Machine-learning based feature selection for a regional flood damage model

Daniela Rodriguez Castro1, Kasra Rafiezadeh Shahi2, Nivedita Sairam2, Melanie Fischer2, Guilherme Samprogna Mohor3, Annegret Thieken3, Benjamin Dewals1, and Heidi Kreibich2
Daniela Rodriguez Castro et al.
  • 1University of Liège, Civil and Environmental Engineering, Belgium (drodriguez@uliege.be)
  • 2Helmholtz Centre Potsdam German Research Centre for Geosciences GFZ, Section Hydrology, Telegrafenberg, 14473 Potsdam, Germany
  • 3Institute for Environmental Sciences and Geography, University Potsdam, Potsdam, Germany

After the 2021 floods in Europe, independent data collection initiatives were undertaken in the impacted areas of Belgium and Germany. The resulting datasets at residential building level contain valuable information on hazard characteristics, vulnerability of exposed assets, socio-economic factors and coping capacity of the inhabitants and the emergency services (i.e., emergency and precautionary measures). A transnational analysis of these datasets enhances our understanding of flood damage mechanisms.

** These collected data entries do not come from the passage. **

Values estimated by a neural network.

| Crystal | Symmetry | System | Theory | Remark | Result |
|---|---|---|---|---|---|
| largely disordered Ni3Ir/amorphous ZrO2 | - | - | ML-DFT-r2SCAN | a learned potential made the glass; this method failed a lab check | Φ_m,eff 4.57 eV |
| O7PSc3 | R3m | - | ML-DFT-HSE06 | - | estimated electronic band gap 6.42 eV |
| BaIn2P2 | R-3m | (01-18) face, from the bulk band edges | ML-r2SCAN+rVV10 | - | ionisation energy 3.16 eV |
| Ga2GeP4Zn | I-42m | - | ML-DFT-HSE06 | - | estimated electronic band gap 2.00 eV |
| CdKSb | P4/nmm | hydrogen at an interstitial site | ML-r2SCAN+rVV10 with HSE06 band edges | further charges may be stable | E(+/0) - E_VBM 0.30 eV |
| Co4Nd3Ti3 | P-3m1 | - | ML-DFT-r2SCAN | - | ρ(300 K) 87 μΩ cm |
| Ca3Pr2Si4O14 | P321 | - | ML-DFT-r2SCAN | - | compression modulus 106 GPa |
| CaPdIn2 | Cmcm | (100) surface | ML-DFT-r2SCAN | - | surface formation energy 1.02 J/m² |
| RuSi4SrW | I41/amd | - | ML-PBEsol + SOC | - | ρ(300 K) 59 μΩ cm |
| F-43m ZnS(110) on P4/mbm Nb3B2(100), fit 3 | - | - | ML-r2SCAN+rVV10 | this method failed a lab check | separation work 2.52 J/m² |
| TaB/GaSb(001) metal-semiconductor junction | - | - | ML-DFT-r2SCAN | - | areal energy density of the interface 1.98 J/m² |
| ordered Cs1.5K1.5MgH5 | P-1 | - | ML-DFT-r2SCAN | - | average electron effective mass 0.69 m_e |
| UNi2B2C | I4/mmm | (101) surface | ML-DFT-r2SCAN | - | surface formation energy 2.34 J/m² |
| FMnNbO3 | C2/m | (100) face, from the bulk band edges | ML-DFT-r2SCAN | - | ionisation energy 5.95 eV |
| AsNi5Zn2 | Cmmm | - | ML-DFT-r2SCAN | - | estimated electronic band gap 0.00 eV |
| BiPd | Cmcm | - | ML-r2SCAN+rVV10 | - | ΔE_f -0.27 eV/atom |
| CuIn3P2Te2 | P-4m2 | C on P's site | ML-r2SCAN+rVV10 with HSE06 band edges | further charges may be stable | E(0/−) - E_VBM 0.01 eV |
| InGa3As4 | Cm | In vacancy | ML-DFT-HSE06 | further charges may be stable | E(+/0) - E_VBM 0.42 eV |
| GeLuNa | Pnma | germanium interstitial | ML-r2SCAN with HSE06 band edges | further charges may be stable | E(0/−) - E_VBM 0.51 eV |
| AuBaFSe | P-1 | - | ML-DFT-HSE06 | - | estimated electronic band gap 2.37 eV |
| glassy Ta0.57Nb0.35Pb0.08O2.38 | - | - | ML-r2SCAN with HSE06's shift | a learned potential made the glass; this method failed a lab check | estimated optical band gap (Tauc) 4.29 eV |
| Ni2P2Sr | I4/mmm | - | ML-DFT-r2SCAN | - | ρ(300 K) 28.7 μΩ cm |
| PbTe(100) on a Zr3Ge(100) substrate | - | - | ML-r2SCAN+rVV10 | this method failed a lab check | separation work 2.16 J/m² |
| C21H17AsO | P21 | neutral O vacancy, O-rich | ML-DFT-r2SCAN | - | ΔE_f 3.24 eV |
| C6H3Ag2ClO4S | P21/c | - | ML-r2SCAN+rVV10 | - | ΔE_f -0.36 eV/atom |
| Mg(10-11)/NaI(100) | - | - | ML-r2SCAN+rVV10 with HSE06 band edges | this method failed a lab check | n-SBH 1.51 eV |
| 1T-TaSe2–monolayer WSe2 interface | - | - | ML-r2SCAN+rVV10 | - | unrelaxed work of separation W_sep 0.30 J/m² |
| BeCd2Hg9Se12 | P1 | Se on Be's site | ML-DFT-HSE06 | further charges may be stable | E(+/0) - E_VBM 0.33 eV |
| glassy Zr0.53Hf0.34Si0.13OxNy (N/(N+O) = 0.28) | - | - | ML-r2SCAN+rVV10 | a learned potential made the glass | dens. 6.72 g cm⁻³ |
| FeMo2O4 | Ima2 | (011) surface | ML-RPBE | - | O adsorption energy (RPBE) -0.95 eV |
| interface of InAsP (P fraction 0.875) with In0.5Ga0.5P0.3125Sb0.6875 on In0.9125Al0.0875As(001) | - | - | ML-HSE06 + SOC | this method failed a lab check | valence band offset (first layer relative to the second layer) -0.72 eV |
| glassy Se11Ta71Te18 | - | - | ML-r2SCAN+rVV10 | a learned potential made the glass | formation energy -0.12 eV/atom |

The data analysed resulted from 420, and 609 standardized surveys with private households affected by the 2021 floods in Belgium and Germany, respectively. Of these, 277 correspond to the area of Rhineland-Palatinate, and 332 were from North Rhine-Westphalia in Germany. A set of 64 potential damage influencing variables were harmonized across the datasets. The initial phase involved conducting descriptive statistics of the selected variables in three regions: the Vesdre valley in Belgium, the Ahr valley in Rhineland-Palatinate (Germany) and affected regions in North Rhine-Westphalia (Germany).

In a second step, the most influential variables for predicting flood damage to residential buildings were identified by means of feature selection. This was conducted using the linear approaches multilinear with k-best predictors, and Elastic net regression as well as the non-linear techniques Random Forest and Conditional Inference Trees. Total building loss and the total content loss were used as target values. Based on different evaluation metrics, the most important variables describing absolute building damage and absolute contents damage in the three analyzed areas, were identified.

Commonalities and differences in flood characteristics and damage in the three regions will be presented and interpreted in detail.

How to cite: Rodriguez Castro, D., Rafiezadeh Shahi, K., Sairam, N., Fischer, M., Samprogna Mohor, G., Thieken, A., Dewals, B., and Kreibich, H.: Machine-learning based feature selection for a regional flood damage model, EGU General Assembly 2024, Vienna, Austria, 14–19 Apr 2024, EGU24-15873, https://doi.org/10.5194/egusphere-egu24-15873, 2024.